Summary
In March 2019, Uganda enacted the National Environment Act, 2019, the first nation in Africa to recognize the rights of Nature in national legislation. Under Section 4, the law declares that “Nature has the right to exist, persist, maintain and regenerate its vital cycles, structure, functions and its processes in evolution.” The Act also provides that any person may bring a legal action before a competent court for infringement of nature’s rights.
Background & Key Provisions
The National Environmental Act of 2019 revamped Uganda’s 24-year-old environmental laws.
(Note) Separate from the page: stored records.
DFT results

| Crystal | Symmetry | Case | Theory | Remark | Result | measured |
|---|---|---|---|---|---|---|
| HfTaAl2 | Cmmm, orthorhombic | same cell size and shape as TiTaAl2 | BEEF-vdW | - | density of states within about 0.2 eV of the Fermi level 0.532 states/eV per atom; mean Fermi velocity 5.234 10⁵ m/s; Drude plasma energy (mean over directions) 5.808 eV; resistivity times mean free path, ρλ (mean over directions) 9.643 10⁻¹⁶ Ω m² | - |
| In2Ga3As4Sb | R3m, rhombohedral | biaxial ε∥ = +1%, (0001) plane | PET-OMAD-S (machine-learned potential) | - | lowest optical phonon at the zone centre (negative if imaginary) 30.15 cm⁻¹ | - |
| TeO2 | Fdd2, orthorhombic | biaxial ε∥ = +1%, (001) plane | PBE0 | - | calculated smallest direct gap 5.836 eV | unstrained TeO2 (alpha-TeO2 (paratellurite), P41212): smallest direct gap 3.79 eV (powder, diffuse reflectance spectroscopy) |
| Ca2Pd3Ga | R-3m | - | SevenNet-0 (machine-learned potential) | - | shear modulus (Hill average) 25.92 GPa; Young's modulus (Hill average) 70.95 GPa; elastic constant C11 125.7 GPa; elastic constant C12 67.18 GPa; elastic constant C13 70.04 GPa; elastic constant C33 146.4 GPa | - |
| V2Ni | Fmmm | -1% biaxial strain in the (010) plane | PBEsol | - | lowest optical phonon at the zone centre (negative if imaginary) 140.3 cm⁻¹ | - |
| RbK2Br3 | P-3m1 | - | HSE06 | - | density 2.877 g/cm³; mean distance to the nearest neighbour 3.368 Å; lattice constant a 4.787 Å; lattice constant c 11.73 Å; mean distance from the Br site to its 6 nearest neighbours 3.386 Å | - |
| HfZr3V4N4 | I4mm | - | MACE-MPA-0 (machine-learned potential) | - | volume 12.8 Å³/atom | - |
| LiBaBi | P4/nmm | - | LDA | - | calculated smallest direct gap 0.208 eV | - |
| K3Ag3BiP | R3m, rhombohedral | - | vdW-DF3-opt2 | doubtful | mean electron mass 0.26 m_e | - |
| Cs2Pb2O3 | I213, cubic | - | PBEsol | - | static permittivity 10.5 | - |
| PbO2 | Pnnm, orthorhombic | P = 4.5 GPa | PBEsol | - | lattice constant a 4.887 Å; lattice constant b 4.928 Å; lattice constant c 3.393 Å; density 9.723 g/cm³; mean distance to the nearest neighbour 2.146 Å; shortest distance from Pb to its first shell of neighbours 2.146 Å | PbO2 (P42/mnm) at ambient pressure: density 9.4 g/cm³ (298 K) |
| NaScW2O8 | I-4, tetragonal | - | SCAN | doubtful: it includes the strain energy of another functional's geometry | energy of formation -2.65 eV/atom | - |
| MgPt2Ga | I4/mmm, tetragonal | - | PBEsol | without LO-TO splitting | top optical phonon 308 cm-1 | - |
| Sr2IrCd | Cm, monoclinic | biaxial ε∥ = +2.25%, (001) plane | HSE06 | - | volume 36.6 Å³/atom | - |
| BaSrTe2 | R3m, rhombohedral | - | PBEsol | - | lowest optical phonon at the zone centre (negative if imaginary) 75.58 cm⁻¹ | - |
| Sc2ZnIn | Fm-3m, cubic | same cell size and shape as Sc2ZnAl | HSE06 | - | density of states within about 0.2 eV of the Fermi level 0.496 states/eV per atom; mean Fermi velocity 4.211 10⁵ m/s | - |
| Na2HfF6 | P-62m, hexagonal | - | r2SCAN+D3(BJ)-ATM | - | static permittivity 8.7 | - |
| Al2BP2As | P3m1, trigonal | biaxial ε∥ = -0.5%, (10-10) plane | PET-MAD-S 1.6+D3(BJ) (machine-learned potential) | - | volume 18.0 Å³/atom | - |
| Ag2Zn3 | P-3m1 | - | HSE06 | without LO-TO splitting | top optical phonon 190 cm-1 | - |
| NiGe2 | Fm-3m, cubic | - | PBEsol | - | energy of formation -0.23 eV/atom | - |
| MgGeZn2S2O2 | Pmm2, orthorhombic | - | HSE06 | - | density 3.599 g/cm³; mean distance to the nearest neighbour 2.115 Å; lattice constant a 3.470 Å; lattice constant b 7.827 Å; lattice constant c 5.501 Å; mean distance from O to its 4 nearest neighbours 2.082 Å | - |
| Mn2SnTe4 | Cmmm, orthorhombic | - | AM05 | not the ground state | density of states within about 0.2 eV of the Fermi level 0.384 states/eV per atom; largest spin moment on one atom 4.037 μB | - |
| CaCdAl8O14 | C2 | -0.75% uniaxial strain along [010] | r²SCAN | - | lattice constant a 12.76 Å; lattice constant b 8.804 Å; lattice constant c 5.438 Å; density 3.346 g/cm³; mean distance to the nearest neighbour 1.791 Å; shortest distance from O to its first shell of neighbours 1.723 Å | - |
| Al2CO | P-4m2, tetragonal | biaxial ε∥ = +1.5%, (001) plane | MACE-MPA-0 (machine-learned potential) | - | volume 11.4 Å³/atom | - |
| SiGe | Imm2, orthorhombic | - | r²SCAN | - | volume 21.3 Å³/atom | - |
| phi-AgIn2 | - | (110) plane strained biaxially by -4.5%, remaining dimensions unchanged | HSE06 | - | density of states within about 0.2 eV of the Fermi level 0.267 states/eV per atom; energy relative to the unstrained cell 40.06 meV/atom; mean in-plane stress, positive in tension -7.555 GPa | - |
| In4AlPSb4 | R3m | - | HSE06 | - | volume 31.9 Å³/atom | - |
| Ta3MoZn2C2 | P3m1, trigonal | - | MACE-MPA-0 (machine-learned potential) | - | shear modulus (Hill average) 92.53 GPa; Young's modulus (Hill average) 237.7 GPa; elastic constant C11 319.2 GPa; elastic constant C12 133.8 GPa; elastic constant C13 127.6 GPa; elastic constant C33 249.6 GPa | - |
| Hf4BN | Cmmm, orthorhombic | - | PBEsol | - | phonon-limited resistivity at 300 K 38.5 μΩ cm | - |
| NiCu | I41/amd, tetragonal | - | HSE06 | doubtful: it includes the strain energy of another functional's geometry | energy of formation 0.16 eV/atom | - |
| AgLaRu2Ge2 | P4mm, tetragonal | - | PBEsol | doubtful | resistivity from phonons at 300 K (in the basal plane) 53.04 μΩ cm; resistivity from phonons at 300 K (along c) 155.0 μΩ cm; electron-phonon coupling constant λ 0.288; electrons' mean free path at 300 K 5.807 nm | - |
| Mg2PbS3 | P-3m1 | - | LDA | - | calculated band gap 1.05 eV | - |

Uganda’s previous environmental framework was the National Environment Act of 1995, which emphasized pollution control, environmental permits, and state duties, but lacked explicit recognition of nature’s rights. For years, environmental advocacy groups including Advocates for Natural Resources and Development (ANARDE), NAPE, AFRICE, and Gaia Foundation pushed for a more robust legal paradigm that recognizes nature itself as a rights-holder. During parliamentary debate on the new environmental bill, those groups succeeded in inserting the “Rights of Nature” clause (Section 4) into the final law.
The new rights of nature provision is grounded in Earth Jurisprudence principles, shifting environmental regulation to a more relational legal stance, and tasks the government to define conservation areas where these rights apply and impose regulation. The Act also embeds biodiversity offsetting and the no net loss/net gain principle into environmental management, as well as incorporates environmental principles, such as the precautionary principle and sustainable yield in the use of renewable natural resources to temper development pressures.
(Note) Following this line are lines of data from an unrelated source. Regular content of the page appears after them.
Computed values

* HgBa2Ca2Zn3O8 in P4/mmm, #123: DFT-PBEsol calculated density 6.100 g cm⁻³, average distance from each atom to its closest neighbor 2.137 Å, a-axis lattice constant 3.953 Å, c lattice constant 15.32 Å, mean distance between the zinc site and the 4 closest atoms 1.978 Å
* K2TiF6 (potassium fluorotitanate) in P-3m1, #164: DFT-r2SCAN calculated density 3.077 g cm⁻³, average distance from each atom to its closest neighbor 2.076 Å, a-axis lattice constant 5.701 Å, c lattice constant 4.604 Å, mean distance between the titanium site and the 6 closest atoms 1.873 Å [measured: density 3.012 g/cm³ (relative density), a = 5.72, c = 4.66 Å (J1_13 type)]
* CoAg in Pmma: DFT-PBE calculated density 9.478 g cm⁻³, average distance from each atom to its closest neighbor 2.584 Å
* TiWIrCu in P4mm, #99: DFT-PBEsol calculated density 14.30 g cm⁻³, average distance from each atom to its closest neighbor 2.581 Å, a-axis lattice constant 3.062 Å, c lattice constant 6.035 Å, mean distance between the iridium site and the 14 closest atoms 2.794 Å
* Sr2ZrSnS6 in P-3m1: DFT-PBE calculated density 3.807 g cm⁻³, average distance from each atom to its closest neighbor 2.672 Å, a-axis lattice constant 6.863 Å, c lattice constant 6.176 Å, mean distance between the tin site and the 6 closest atoms 2.545 Å
* Sn2Pt2S7Se in P3m1, #156: rev-vdW-DF2 calculated density 6.136 g cm⁻³, average distance from each atom to its closest neighbor 2.510 Å, a-axis lattice constant 3.648 Å, c lattice constant 21.86 Å, mean distance between the platinum site and the 6 closest atoms 2.418 Å
* PdIrSi in P-62m: DFT-PBE calculated density 12.52 g cm⁻³, average distance from each atom to its closest neighbor 2.431 Å, a-axis lattice constant 6.316 Å, c lattice constant 3.762 Å, mean distance between the iridium site and the 4 closest atoms 2.434 Å
* SnGeS2 in P4/mmm: DFT-PBEsol calculated density 4.935 g cm⁻³, average distance from each atom to its closest neighbor 2.778 Å, a-axis lattice constant 3.933 Å, c lattice constant 5.556 Å, mean distance between the sulfur site and the 6 closest atoms 2.780 Å
* Ni2InSn in Fm-3m, #225, -1% biaxial strain in the (001) plane: DFT-PBE calculated density 9.239 g cm⁻³, average distance from each atom to its closest neighbor 2.736 Å, minimum first-shell coordination distance d_min of In 2.736 Å, longest In–neighbour distance in the first coordination sphere 2.736 Å, (001) out-of-plane strain 1.401 %
* Rb4CrPtF12 in R-3m: DFT-PBE calculated density 3.985 g cm⁻³, average distance from each atom to its closest neighbor 2.173 Å, a-axis lattice constant 6.219 Å, c lattice constant 30.48 Å, mean distance between the rubidium site and the 12 closest atoms 3.125 Å
* Sn2Ge5C in P3m1: DFT-PBEsol calculated density 5.587 g cm⁻³, average distance from each atom to its closest neighbor 2.382 Å, a-axis lattice constant 3.976 Å, c lattice constant 13.30 Å, mean distance between the carbon site and the 4 closest atoms 2.308 Å
* WMo5 in P2/m: DFT-PBEsol calculated density 11.90 g cm⁻³, average distance from each atom to its closest neighbor 2.711 Å, a-axis lattice constant 2.713 Å, length of lattice vector b 4.445 Å, c lattice constant 7.677 Å, lattice parameter β (conventional cell) 90.06 deg
* CrMoN2 in P6_3/mmc, #194, P-3m1 order with 25% unlike pairs: DFT-PBE (remark: doubtful) calculated density 8.030 g cm⁻³, average distance from each atom to its closest neighbor 2.072 Å
* TiSi2N4 in I-42d: DFT-PBE calculated density 3.525 g cm⁻³, average distance from each atom to its closest neighbor 1.791 Å, a-axis lattice constant 6.780 Å, c lattice constant 6.560 Å, mean distance between the titanium site and the 4 closest atoms 1.931 Å
* LaYGa2O6 in Fm-3m, #225: DFT-PBEsol calculated density 6.845 g cm⁻³, average distance from each atom to its closest neighbor 2.074 Å, a-axis lattice constant 7.660 Å, mean distance between the gallium site and the 6 closest atoms 1.915 Å
* HgSnNAs in P3m1, #156: DFT-PBE calculated density 7.239 g cm⁻³, average distance from each atom to its closest neighbor 2.295 Å, a-axis lattice constant 4.012 Å, c lattice constant 6.716 Å, average distance from the Sn site to its first coordination shell 2.076 Å
* W3NbS4Se4 in P3m1, #156: PBE+D3(BJ) calculated density 7.996 g cm⁻³, average distance from each atom to its closest neighbor 2.475 Å, a-axis lattice constant 3.253 Å, c lattice constant 24.66 Å, mean distance between the tungsten site and the 6 closest atoms 2.496 Å
* HfZr3S8 in P-43m, #215: DFT-PBEsol calculated density 4.921 g cm⁻³, average distance from each atom to its closest neighbor 2.520 Å, a-axis lattice constant 6.207 Å, average distance from the S site to its first coordination shell 2.913 Å
* WIr in P4/nmm, #129: DFT (LDA) calculated density 21.29 g cm⁻³, average distance from each atom to its closest neighbor 2.679 Å, a-axis lattice constant 2.730 Å, c lattice constant 7.869 Å, mean distance between the iridium site and the 14 closest atoms 2.893 Å
* HfTi3Al2C2 in P3m1: DFT-r2SCAN calculated density 5.703 g cm⁻³, average distance from each atom to its closest neighbor 2.325 Å, a-axis lattice constant 3.115 Å, c lattice constant 13.86 Å, mean distance between the titanium site and the 3 closest atoms 2.122 Å
* AsTaO4 in Cmmm: DFT-PBE calculated density 7.120 g cm⁻³, average distance from each atom to its closest neighbor 2.020 Å, a-axis lattice constant 6.798 Å, length of lattice vector b 7.002 Å, c lattice constant 3.134 Å, mean distance between the arsenic site and the 6 closest atoms 2.145 Å
* NaLaRu2O6 in P4/mmm: DFT-PBEsol calculated density 6.509 g cm⁻³, average distance from each atom to its closest neighbor 2.079 Å, a-axis lattice constant 3.924 Å, c lattice constant 7.623 Å, mean distance between the ruthenium site and the 6 closest atoms 1.954 Å
* Al2SbCl in R-3m, #166: DFT-PBEsol calculated density 3.774 g cm⁻³, average distance from each atom to its closest neighbor 2.825 Å, a-axis lattice constant 4.136 Å, c lattice constant 18.81 Å, mean distance between the aluminum site and the 6 closest atoms 2.859 Å
* PVO4 in I41/a: DFT-PBEsol (remark: doubtful) calculated density 4.667 g cm⁻³, average distance from each atom to its closest neighbor 1.662 Å, a-axis lattice constant 4.559 Å, c lattice constant 9.989 Å, mean distance between the phosphorus site and the 8 closest atoms 2.094 Å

Uganda is a biodiversity hotspot with sensitive ecosystems (wetlands, forests, lakes, rivers) under pressure from deforestation, mining, pollution, hydro projects, and land conversion.
Impact Statement
Uganda became the first country in Africa to codify nature’s rights in national legislation. The inclusion is considered a landmark shift in African environmental governance. Yet, actual regulations for enforcing nature’s rights remain pending, and the legal capacity of courts to adjudicate such claims remains untested. The passage of the Act energized local customary governance, indigenous land claims, and environmental activism. The Act complements two district-level ordinances in western Uganda, among the Bagungu Indigenous communities in Buliisa District, that respect customary governance of sacred natural sites.
Involved Organizations
Related Initiatives
Suggested Citation:
Kauffman, Craig, Catherine Haas, Alex Putzer, Shrishtee Bajpai, Kelsey Leonard, Elizabeth Macpherson, Pamela Martin, Alessandro Pelizzon & Linda Sheehan. Eco Jurisprudence Monitor. V2. 2025. Distributed by the Eco Jurisprudence Monitor.https://ecojurisprudence.org/initiatives/uganda-national-environmental-act/.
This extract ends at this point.